Question

A car starts from rest with a constant acceleration of $2m.{s^{ - 2}}$ . Determine: (a) the speed at the end of fifth second (b) the distance covered in five seconds (c) the speed after covering $100m$ ?

Answer 1

As we know that when any object starts moving from the rest then its initial speed is $0m.{s^{ - 1}}$ . Here, in this question, we will apply three various formulas to find the required speed and the distance.

Formula-used: Formula of speed when the acceleration and time is given- $v = u + at$
And, the formula of distance: $S = ut + \dfrac{1}{2}a{t^2}$ ,and
The formula of speed when the acceleration and speed is given: ${v^2} = {u^2} + 2as$ .

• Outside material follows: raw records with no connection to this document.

{"compound": "Ti2NbRh3", "space_group": "P4/mmm", "system": "(110) surface, 4.1 Å film", "method": "HSE06", "work function φ [eV]": 4.15}
{"compound": "TaSn", "space_group": "P213", "system": "(001) surface, 10.8 Å film", "method": "r2SCAN", "work function φ [eV]": 4.10}
{"compound": "Mg2In5Bi", "space_group": "Pbam", "system": "(100) slab, 6.8 Å film", "method": "PBEsol", "remark": "doubtful: the cells may differ in a second way, such as a distortion that only some of them made, so their differences needn't come from the stated change", "work function φ [eV]": 4.10}
{"compound": "ZrTa5Ru6", "space_group": "P2/m", "system": "(001) slab, 20.4 Å film", "method": "r²SCAN+SOC", "work function φ [eV]": 4.68}
{"compound": "SrIrPdGa2", "space_group": "P4/nmm", "system": "(100) surface, 4.3 Å film", "method": "LDA", "work function φ [eV]": 2.91}
{"compound": "TaB", "space_group": "Cmcm", "system": "(100) surface, 4.9 Å film", "method": "PBEsol", "work function φ [eV]": 4.22, "measured": "TaB (Cmcm): work function 2.89 eV"}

Complete step by step solution:
As per the question, if the car starts from rest that means the initial velocity of a car is zero:
$u = 0m.{s^{ - 1}}$
And, the constant acceleration is given as, $a = 2m.{s^{ - 2}}$ .
(a) We have to find the speed at the end of fifth second, that means the time taken to achieve the speed:
$\because t = 5\,\sec$
Now, to find the speed or the final velocity with respect to the given time, we will apply the formula of speed in the terms of given acceleration and the time:
$\therefore v = u + at$
where, $v$ is the final velocity or the speed at the end of fifth second,
$u$ is the initial velocity, $u = 0m.{s^{ - 1}}$ ,
$a$ is the given constant acceleration, $a = 2m.{s^{ - 2}}$ and
$t$ is the time at which the speed will be achieved.
$\Rightarrow v = 0 + 2 \times 5 \\\ \Rightarrow v = 10m.{s^{ - 1}} \\\$
Hence, the speed at the end of the fifth second of a car is $10m.{s^{ - 1}}$ .
(b) Now, to find the distance covered in five seconds, we will apply the formula of distance in the terms of velocity, acceleration and the time taken to cover the distance:
$\therefore S = ut + \dfrac{1}{2}a{t^2}$
where, $S$ is the required distance that is covered in five seconds,
$u$ is the initial velocity of a car,
$a$ is the given constant acceleration, $a = 2m.{s^{ - 2}}$ and
$t$ is the time taken to cover the distance.
$\Rightarrow S = 0 \times 5 + \dfrac{1}{2} \times 2 \times {5^2} \\\ \Rightarrow S = 0 + 25 = 25m \\\$
Hence, the distance covered in five seconds is $25metre$ .
(c) Now, according to the question, if the distance will be $100m$ , then we have to find the speed:
So, we will apply the formula to find the speed in the terms of acceleration and distance:
$\therefore {v^2} = {u^2} + 2as$
where, $v$ is the required speed which we have to find,
$u$ is the initial velocity as the car starts from rest, and
$s$is the new distance which is $100m$ .
$\Rightarrow {v^2} = {0^2} + 2.2.100 \\\ \Rightarrow v = \sqrt {400} = 20m.{s^{ - 1}} \\\$
Hence, the speed after covering $100m$ is $20m.{s^{ - 1}}$ .

Note:
The following all used formulas are the equations of motion. Equations of motion are mathematical expressions that describe the behaviour of a physical system as a function of time. More specifically, equations of motion are a set of mathematical functions that describe the behaviour of a physical system in terms of dynamic variables. Typically, these variables are spatial coordinates and time, but they may also incorporate momentum components. Generalized coordinates are the most versatile option, as they can be any convenient physical system variable.